FORT CARSON, Colo. — A record-setting cold-weather front provided a prime training opportunity for Green Berets from the 10th Special Forces Group (Airborne) to dive through the sheet of ice covering Townsend Reservoir at the Mountain Post.
The Green Berets set out to improve their maritime skills by diving under the ice-covered Reservoir Feb. 18, 2021. The ice diving training was the first of its kind performed by the 10th SFG(A) in more than five years. It allowed the team to familiarize themselves with specialized ice diving gear, and get a better grasp on the required skillset to thrive in an arctic dive.
With frigid temperatures and snow-covered mountains as a backdrop, they laid out their equipment on the shoreline. With one member in a full dive suit and the others acting as safeties, the team went through pre-dive checks, laying in the water to make sure all hoses were connected correctly and there were no leaks in the wet suit.

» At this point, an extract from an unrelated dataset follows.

of liquid metals on crystals with a gap, this method's works of separation did worse than predicting no change. They are those of ideal, clean faces, and can be many times the measured ones, above all on diamond, SiC and nitrides.", "warnings": ["Under this face, TiAlN₂'s ordered cell has planes with unlike shares of Al and Ti, where a random alloy's are alike. So its bare levels and the values belong to this ordering and ending, and needn't be the alloy's.", "TiAlN₂ is a small ordered cell, which stands for a crystal whose mixed atoms are usually disordered.", "Nothing tests how far the two crystals would react in time, or whether this interface could be grown. Other faces, endings or oxygen contents can give very different values."], "caution": "Some of these results are doubtful; see the notes after them.", "substrate": {"formula": "GeF2", "space_group": "P2_12_12_1", "lattice_lengths_A": [4.41, 5.09, 7.952], "face": "(011)", "cells_in_the_ending": 1, "outer_planes_before_relaxing": "GeF, F at 0.4 Å, F₂ at 0.9 Å, Ge at 1.1 Å", "on_the_relaxed_bare_face": "each element's outermost atom lies at a depth of 0.0 Å for Ge and 0.1 Å for F", "hse06_gap_eV": 5.14, "r2scan_rvv10_gap_without_spin_orbit_coupling_eV": 4.42, "spin_orbit_coupling_included": true, "bare_ionisation_energy_eV": 7.41, "bare_electron_affinity_eV": 2.27}, "film": {"formula": "TiAlN2", "space_group": "P4/mmm", "lattice_lengths_A": [2.923, 2.923, 4.207], "face": "(001)", "cells_in_the_ending": 1, "outer_planes_before_relaxing": "AlN, TiN at 2.1 Å", "on_the_relaxed_bare_face": "each element's outermost atom lies at a depth of 0.0 Å for N, 0.1 Å for Al and 2.2 Å for Ti", "note": "The lattice lengths are the unstrained crystal's, and the bare levels the strained film's.", "bare_work_function_eV": 2.52}, "fit": "10 cells of TiAlN₂(001) on 2 of GeF₂(011), with [3-10] along [100], in 83.3 Å² and 240 atoms; the film is strained by +2.1% and −4.6% in the plane and +1.2% along its normal", "values": {"electron_barrier_eV": 1.19, "hole_barrier_eV": 3.96, "work_of_separation_J_per_m2": 1.47, "shortest_distance_across_A": 1.73, "interface_dipole_eV": -0.94}, "standard_errors": {}, "definitions": {"electron_barrier_eV": "The substrate's conduction edge less the Fermi level.", "hole_barrier_eV": "The Fermi level less the substrate's valence edge.", "work_of_separation_J_per_m2": "The energy to part the interface into two relaxed slabs, with the film still strained.", "shortest_distance_across_A": "The shortest distance between an atom of the substrate and one of the film.", "interface_dipole_eV": "How far joining raises the film's levels against the substrate's, from where a common vacuum level puts them."}, "search": ["the learned potential PET-MAD, with D3's dispersion, relaxed 32 placings of 2 pairs of endings, and has a work of separation of 1.16 J/m² for this one", "GeF₂ ends, before relaxing and in one cell of its face, in GeF, F at 0.4 Å, F₂ at 0.9 Å, Ge at 1.1 Å", "TiAlN₂ ends, before relaxing and in one cell of its face, in AlN, TiN at 2.1 Å", "TiAlN₂'s indices are on its ordered cell's axes, and its (001) is the (100) face of its parent rock salt"], "other_endings": ["in the same DFT with TiAlN₂ ending in TiN, AlN at 2.1 Å, which ranks 0.08 J/m² behind: electron barrier 1.27 eV, hole barrier 3.88 eV, dipole −1.88 eV and work of separation 1.39 J/m², with a bare work function of 1.65 eV for TiAlN₂ and N–Ge nearest across (its joined cell's furthest atom, of F, moved 1.29 Å; less sure, for a rearranged joined cell and the start of a reaction or of mixing)"], "bonding": "shortest distance across 1.73 Å (Al–F, the film's atom first); contacts within 1.17 times their covalent radii and 0.7 Å of both atoms' shortest: Al–F 7.2 per nm² at 1.73–1.83 Å, Al–Ge 3.6 per nm² at 2.56–2.76 Å", "structure": {"cell_A": [[8.82, 0.0, 0.0], [0.0, 9.442, 0.0], [0.0, 0.0, 46.08]], "symbols": "Ge F F F F Ge Ge F F F F Ge Ge F F F F Ge Ge F F F F Ge Ge F F F F Ge Ge F F F F Ge Ge F F F F Ge Ge F F F F Ge Ge F F F F Ge Ge F F F F Ge Ge F F F F Ge Ge F F F F Ge Ge F F F F Ge Ge F F F F Ge Ge F F F F Ge Ge F F F F Ge Ge F F F F Ge Ge F F F F Ge Ge F F F F Ge Ge F F F F Ge Ti N Al N Ti N Al N Ti N Al N Ti N Al N Ti N Al N Ti N Al N Ti N Al N Ti N Al N Ti N Al N Ti N Al N Ti N Al N Ti N Al N Ti N Al N Ti N Al N Ti N Al N Ti N Al N Ti N Al N Ti N Al N Ti N Al N Ti N Al N Ti N Al N Ti N Al N Ti N Al N Ti N Al N Ti N Al N Ti N Al N Ti N Al N Ti N Al N Ti N Al N Ti N Al N", "substrate_atoms": 120, "positions_from_the_learned_potential_A": [[1.31, 5.54, 6.59], [0.35, 3.98, 6.63], [1.91, 8.5, 6.8], [0.21, 1.14, 7.13], [4.38, 6.39, 7.52], [3.22, 2.32, 7.49], [1.01, 8.97, 8.25], [2.07, 5.08, 8.4], [2.42, 0.84, 8.67], [4.08, 2.85, 9.08], [2.61, 7.48, 9.38], [3.39, 5.87, 9.62], [1.1, 2.68, 10.73], [0.31, 1.01, 11.01], [1.89, 5.62, 11.17], [0.18, 7.77, 11.52], [4.23, 3.47, 11.8], [3.28, 9.05, 11.83], [1.08, 6.04, 12.83], [2.03, 2.18, 12.87], [2.38, 7.33, 13.14], [4.1, 0.06, 13.49], [2.52, 4.69, 13.62], [3.33, 3.0, 13.91], [1.13, 9.35, 15.04], [0.31, 7.66, 15.34], [1.89, 2.85, 15.47], [0.18, 5.02, 15.81], [4.23, 0.73, 16.08], [3.28, 6.31, 16.12], [1.08, 3.3, 17.12], [2.03, 8.88, 17.16], [2.38, 4.58, 17.43], [4.1, 6.75, 17.78], [2.52, 1.95, 17.91], [3.33, 0.26, 18.2], [1.13, 6.6, 19.33], [0.31, 4.91, 19.62], [1.89, 0.11, 19.75], [0.18, 2.28, 20.1], [4.23, 7.42, 20.37], [3.28, 3.56, 20.41], [1.08, 0.55, 21.41],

Once the checks were complete, it was time to dive. Each Green Beret took their turn disappearing under the ice sheet into the dark freezing water while tethered to a safety diver who stood a few feet into the reservoir. The submerged diver would swim out into the reservoir and punch through the ice, giving a thumbs-up to signal that everything was OK. After a few more minutes, each diver emerged from the water and removed their gear with the help of their teammates.
10th SFG(A) is already the home to the Special Operations Advanced Mountaineering School (SOAMS) and the Winter Warfare Detachment experts, but is increasingly focused on how to fight and win in the unforgiving environment north of the Arctic Circle.

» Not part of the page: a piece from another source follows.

5.623, 12.69, 5.807], ["Si", 5.727, 0.538, 5.832], ["Si", 5.674, 3.674, 5.846], ["Co", 7.519, 5.018, 5.881], ["Si", 1.803, 0.635, 5.901], ["Co", 1.908, 12.535, 5.909], ["Si", 1.777, 3.628, 5.938], ["Si", 7.514, 8.986, 6.078], ["Si", 3.775, 8.978, 6.082], ["Si", 5.621, 6.21, 6.225], ["Si", 1.903, 6.213, 6.258], ["Si", 5.641, 10.615, 6.942], ["Si", 1.9, 10.556, 6.965], ["Co", 5.639, 8.428, 7.365], ["Co", 1.89, 8.389, 7.413], ["Si", 3.779, 0.704, 7.623], ["Si", 7.474, 0.661, 7.66], ["Si", 5.652, 2.442, 7.786], ["Si", 1.875, 2.463, 7.92], ["Si", 3.728, 4.56, 8.03], ["Si", 7.51, 4.543, 8.059], ["Co", 5.647, 12.112, 8.51], ["Co", 1.876, 12.079, 8.53], ["Si", 5.639, 6.466, 8.623], ["Si", 1.886, 6.354, 8.666], ["Si", 7.521, 8.173, 8.852], ["Si", 3.764, 8.182, 8.864], ["Co", 3.791, 2.451, 9.075], ["Co", 7.486, 2.431, 9.098], ["Si", 5.643, 9.94, 9.323], ["Si", 1.882, 9.928, 9.347], ["Co", 5.635, 4.225, 9.522], ["Si", 3.765, 11.826, 9.739], ["Si", 7.516, 11.821, 9.75], ["Co", 3.797, 6.03, 9.844], ["Co", 7.491, 6.023, 9.845], ["Si", 3.766, 0.276, 10.153], ["Si", 7.511, 0.255, 10.169], ["Si", 1.881, 2.099, 10.486], ["Si", 5.637, 2.01, 10.504], ["Co", 7.52, 9.656, 10.599], ["Co", 3.764, 9.671, 10.602], ["Si", 3.681, 3.94, 10.868], ["Si", 7.598, 3.936, 10.873], ["Si", 1.883, 5.787, 11.215], ["Si", 5.642, 5.858, 11.278], ["Co", 1.885, 0.015, 11.41], ["Co", 7.513, 13.392, 11.446], ["Si", 3.764, 7.606, 11.586], ["Si", 7.518, 7.6, 11.588], ["Si", 5.639, 9.452, 11.943], ["Si", 1.885, 9.449, 11.944], ["Co", 5.639, 3.689, 12.061], ["Co", 1.883, 3.666, 12.156], ["Si", 3.765, 11.287, 12.289], ["Si", 7.522, 11.257, 12.3], ["Si", 1.889, 13.133, 12.722], ["Si", 5.629, 13.135, 12.723], ["Co", 1.884, 7.345, 12.876], ["Co", 5.64, 7.373, 12.916], ["Si", 5.641, 1.581, 13.083], ["Si", 1.885, 1.568, 13.103], ["Si", 7.501, 3.402, 13.44], ["Si", 3.778, 3.403, 13.443], ["Co", 1.891, 11.024, 13.61], ["Co", 5.637, 11.025, 13.612], ["Si", 5.642, 5.245, 13.809], ["Si", 1.887, 5.244, 13.825], ["Si", 7.527, 7.094, 14.203], ["Si", 3.756, 7.093, 14.205], ["Co", 7.51, 1.31, 14.387], ["Co", 3.776, 1.309, 14.392], ["Si", 1.888, 8.924, 14.566], ["Si", 5.642, 8.94, 14.589]], "upper_crystal": {"fills_the_heights_above_A": 14.752, "vectors_A": [[-3.7586, 0.0, 0.0], [1.8794, -13.4211, 0.0], [0.0, 3.6842, 0.7443]], "atoms_A": [["Co", 5.643, 9.98, 18.846], ["Si", 3.764, 10.243, 17.544], ["Si", 0.005, 10.769, 14.939]]}}, "notes_on_the_results": {"doubts": ["Atoms in the middle between the two boundaries lie up to 0.2 Å from the crystal's sites, so the junction is strained where it meets the perfect crystals, and a longer cell may give other values.", "In r²SCAN, PBEsol and LAK: a crystal's potential in the slab strays from its bulk's by over 0.15 eV somewhere, so the slab may be too short."]}, "run_times": ["relaxations of the guest in the boundary's holes, on the learned potential PET-MAD (236 atoms): 1,407 s on 32 vCPUs (Intel Xeon).", "r²SCAN relaxation of the boundary with its guest, in our DFT code (236 atoms): 309 s on 16 vCPUs (Intel Xeon 6975P-C).", "r²SCAN single points of the grains' perfect crystals, in our DFT code (3 atoms): 8 s on one H200.", "r²SCAN relaxation of the clean boundary, in our DFT code (234 atoms): 9 s on one H200.", "relaxations of the guest in the perfect crystal's holes, on the learned potential PET-MAD (145 atoms): 245 s on 32 vCPUs (AMD EPYC).", "r²SCAN relaxation of the guest in the perfect crystal, in our DFT code, 2 runs (145 atoms): 10 to 15 s each on one H200.", "r²SCAN single point of the perfect supercell, in our DFT code, 2 runs (144 atoms): 8 to 59 s each on one H200.", "r²SCAN single point of the guest in the perfect crystal, in our DFT code (145 atoms): 60 s on one H200.", "PBEsol relaxation of the bulk, in our DFT code (3 atoms): 7 s on 16 vCPUs (AMD EPYC).", "PBEsol single point of the guest in the perfect crystal, in our DFT code (145 atoms): 37 s on one H200.", "PBEsol single point of the perfect supercell, in our DFT code (144 atoms): 26 s on one H200.", "RPBE relaxation of the bulk, in our DFT code (3 atoms): 10 s on 16 vCPUs (AMD EPYC).", "RPBE single point of the guest in the perfect crystal, in our DFT code (145 atoms): 44 s on one H200.", "RPBE single point of the perfect supercell, in our DFT code (144 atoms): 36 s on one H200.", "r²SCAN single point of the bicrystal with its guests, in our DFT code (236 atoms): 829 s on 32 vCPUs (AMD EPYC).", "r²SCAN single points of the grains' perfect crystals, in our DFT code (3 atoms): 17 s on one H100.", "PBEsol single point of the bicrystal with its guests, in our DFT code (236 atoms): 615 s on 32 vCPUs (AMD EPYC 9755).", "PBEsol single points of the grains' perfect crystals, in our DFT code (3 atoms): 12 s on one H100.", "RPBE single point of the bicrystal with its guests, in our DFT code (236 atoms): 692 s on 32 vCPUs (AMD EPYC).", "RPBE single points of the grains' perfect crystals, in our DFT code (3 atoms): 12 s on one H100.", "r²SCAN single point of the bicrystal, in our DFT code (234 atoms): 55 s on one H100.", "PBEsol single point of the bicrystal, in our DFT code (234 atoms): 28 s on one H100.", "RPBE single point of the bicrystal, in our DFT code (234 atoms): 45 s on one H100.", "r²SCAN transmission in our DFT code, 2 runs (357 to 358 atoms): 184 to 192 s each on one H100.", "PBEsol transmission in our DFT code, 2 runs (357 to 358 atoms): 174 to 184 s each on one H100.", "LAK transmission in our DFT code, 2 runs (357 to 358 atoms): 197 to 200 s each on one H100.", "r²SCAN relaxation of the boundary with its guests taken out again, in our DFT code (234 atoms): 388 s on 16 vCPUs (Intel Xeon)."]}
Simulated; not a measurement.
{"formula": "AgZnInF6", "space_group": "P-31c", "property": "lattice thermal conductivity", "of": {"temperature_K": 600}, "method": {"name": "the phonons' Boltzmann equation with three-phonon, four-phonon and isotope scattering, and wave-like tunnelling between branches, on forces from r²SCAN", "program": "The DFT code, phono3py 4.13 and FourPhonon 1.3, with our own scripts for the force constants", "known_error": "In our tests near 300 K, some in PBEsol, crystals that were too anharmonic for this method or had imaginary modes came out at 0.3 to 4 times the measured value."}, "notes": ["The crystal is taken as perfectly ordered, and any mixing of its elements on one kind of site, as in a solid solution, would usually lower the conductivity, and greatly if their masses differ widely.", "Wavevectors q are in the reciprocal axes of the conventional cell.", "The remaining notes are on the crystal's structure and ground state.", "r²SCAN puts Cu's and Ag's filled d levels too high, so such a compound's gap is typically 1 to 2 eV too narrow, and can close."], "caution": "Some of these results are doubtful; see the notes after them.", "values": {"conductivity_W_per_m_K": null}, "structure": {"cell": {"a": 5.514, "c": 9.975}, "sites": [["Ag", "2b", 0, 0, 0], ["Zn", "2c", "1/3", "2/3", 0.25], ["In", "2d", "2/3", "1/3", 0.25], ["F", "12i", 0.0069, 0.3722, 0.1404]], "relaxed_in": "r²SCAN", "starting_structure": "a calculated one from the Alexandria database"}, "ground_state": {"method": "r²SCAN", "program": "dft", "energy_above_hull_meV_per_atom": 37, "magnetic_order": "none"}, "notes_on_the_results": {"notes": ["The conductivity isn't settled, since in displacements as large as thermal motion's at 600 K the cubic forces are 33.3% of the harmonic ones, and we trust force constants of the lattice at rest only up to 30%. The fitted force constants give no imaginary phonon.", "Its phonons' widths are on average 14.2% of their frequencies, where we trust this perturbation theory only up to 8%. Without four-phonon scattering, whose calculated rates are unsure once they are so high, the mean width would be 9.1%. The solution itself came to 0.87 W/(m K), as a mean over directions. That and the figures below may be far off, and count as no values. In our tests, crystals that were too anharmonic mostly came out at 0.4 to 0.9 times their measured conductivities, but CuI at 4 times. The force constants were fitted to the forces in 78 randomly displaced supercells, with Born charges found by perturbation theory with r²SCAN.", "By direction, the solution came to 1.00 W/(m K) in the plane of a and b, and 0.63 along c.", "The heat capacity is 2.74 MJ/(m³ K). In displacements as large as classical thermal motion's, the cubic forces are 33% of the harmonic ones. The strongest bonds set that figure, which says little of a loosely held atom. Over all the modes, most of which carry little heat, the phonons' widths are on average 14.2% of their frequencies, and would be 9.1% without four-phonon scattering. Four-phonon collisions make 31% of the scattering of those that carry the heat.", "Half of the heat is carried by phonons below 39 cm⁻¹, and nine tenths below 196, in a spectrum that reaches 490 and whose widest gap runs from 278 to 304. Half is carried by free paths of over 2.3 nm, in modes that hold 1.5% of the heat capacity. Half is carried by phonons that are faster than 1.5 km/s, and half by those that live longer than 1.5 ps. These medians follow whichever modes still carry the heat, so more scattering can raise them.", "By frequency, in steps of 50 cm⁻¹ from zero, the shares of the heat are 63, 16, 7, 5, 2, 1, 1 and 3%, with 3% above 400. By branch, counted from the lowest at each wavevector, the first 6 carry 15, 21, 16, 10, 5 and 3%, and the other 48 together 29%.", "These are the 8 modes with the largest shares of the heat on this mesh of 405 wavevectors, each with its number of equivalent wavevectors, its frequency, speed and lifetime, and their joint share: branch 3 at q = (1/9, 0, 0), ×6, 35 cm⁻¹, 4.4 km/s, 4.0 ps, 8.3%; branch 2 at q = (1/9, 0, 1/5), ×12, 18 cm⁻¹, 2.1 km/s, 6.6 ps, 5.0%; branch 4 at q = (1/9, 0, 1/5), ×12, 39 cm⁻¹, 3.5 km/s, 1.7 ps, 3.8%; branch 2 at q = (1/9, 0, 0), ×6, 16 cm⁻¹, 2.1 km/s, 7.4 ps, 3.4%; branch 1 at q = (1/9, 0, 1/5), ×12, 16 cm⁻¹, 1.6 km/s, 7.7 ps, 3.2%; branch 1 at q = (1/9, 0, 0), ×6, 11 cm⁻¹, 1.3 km/s, 13 ps, 2.2%; branch 3 at q = (0, 0, 1/5), ×2, 19 cm⁻¹, 2.7 km/s, 8.4 ps, 2.1%; branch 5 at q = (1/9, 0, 2/5), ×12, 48 cm⁻¹, 3.1 km/s, 1.3 ps, 1.8%. The modes nearest Γ also stand for the longer waves that the mesh misses, so their shares, and those of the lowest frequencies, depend on the mesh. The four-phonon rates are sampled at random, so the lifetime and share of a mode that is scattered mostly that way can be far off.", "It would be 22% higher without four-phonon scattering, the same with one isotope of each element, and the same by relaxation times. Tunnelling between modes gives 53% of it, or 0.46 W/(m K), which is left out of the shares of the heat above. Our own correction for the longest sound waves, which phono3py's mesh samples poorly, gives 6% of the conductivity. In grains of 100 nm, whose walls scatter every phonon, it is 0.85 W/(m K), or 98% as much. That includes 0.46 W/(m K) of tunnelling, which was calculated again with the walls' scattering added to the modes' widths. Of the heat in those grains, tunnelling aside, half is carried below 39 cm⁻¹ and nine tenths below 205, and the lowest three branches carry 50%. With tunnelling, the conductivity within such a grain is 0.97 W/(m K) along a, 0.97 along b and 0.61 along c. Tunnelling isn't calculated again for the mean values without four-phonon scattering and with one isotope of each element, but is held at 0.46 W/(m K).", "By the fitted force constants, the lowest optical mode at Γ is 45 cm⁻¹, moving the atoms mostly perpendicular to c, with 40% of its kinetic energy on In, 38% on F and 22% on Zn; and the lowest mode of the waves that double the cell, at A, is 27 cm⁻¹, moving the atoms mostly perpendicular to c, with 30% of its kinetic energy on In, 30% on F, 22% on Ag and 17% on Zn. Under 40 cm⁻¹ the fit can be off by tens of cm⁻¹, and can hide a weak instability. A mode can be low because its atoms are heavy, so these shares needn't show which atom is held most loosely.", "At 600 K its phonons are strongly damped. Heat then also shifts their frequencies, which is left out, and can change the value by a third or more.", "A separate calculation of its harmonic spectrum, by frozen waves, found no imaginary mode at its own wavevectors."]}, "run_times": {"this_property": ["Drawing of randomly displaced supercells: 2 s on 4 vCPUs (AMD EPYC).", "r²SCAN single point, 76 runs: from 8 s (54 atoms, 2×2×2 k-mesh) to 21 s (90 atoms, 6 k-points) on 16 vCPUs, summing to 16 min.", "r²SCAN single point, 6 runs (54 atoms, 6 k-points): 19 to 21 s each on 4 vCPUs (AMD EPYC), summing to 2.0 min.", "r²SCAN DFPT permittivity and Born charges with their ground state (18 atoms, 75 k-points, further k-points of its own for the field's response): 33 s on 16 vCPUs (AMD EPYC).", "phono3py and FourPhonon, phonon Boltzmann transport with three-phonon scattering and randomly sampled four-phonon processes, after a fit of force constants to given forces (18 atoms, 405 three-phonon q-points): 4.0 min on 16 vCPUs (AMD EPYC).", "Together these used 5.7 vCPU-hours."]}}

The arctic environment necessitates advanced training because it is an inherently deadly atmosphere where even routine mistakes can be fatal, explained a member of the 10th SFG(A). Losing a glove in the desert or the jungle is an inconvenience; in the arctic, it can cost a Soldier their hand and their ability to survive, let alone thrive, in combat.
Diving in that environment adds an even greater level of risk and a requirement for absolute mastery of individual technical skills. With the help of several expert divers, some former Special Operations veterans, the team was able to emulate an environment similar to what they would find in an arctic warfare environment and understand the importance of the training.
The focus on arctic warfare is part of a DOD wide effort to train and fight in the far north. The arctic is of strategic interest for its untapped natural resources, shipping lanes and proximity to world powers.
Last month, during an Association of the U.S. Army virtual event, U.S. Army Chief of Staff Gen. James McConville emphasized the importance of having such capabilities in the arctic.
“Optimizing the employment of our forces and being able to demonstrate our capabilities through combined exercises and power projection are critical,” said McConville.
The Army even recently upgraded the design of its Arctic Tab and issued new guidance for its wear — the redesigned tab is worn above the unit patch like the Ranger and Sapper tabs. The Arctic tab is earned by completing either the Cold Weather Leaders Course or the Cold Weather Orientation Course at the Northern Warfare Training Center located in Black Rapids, Alaska.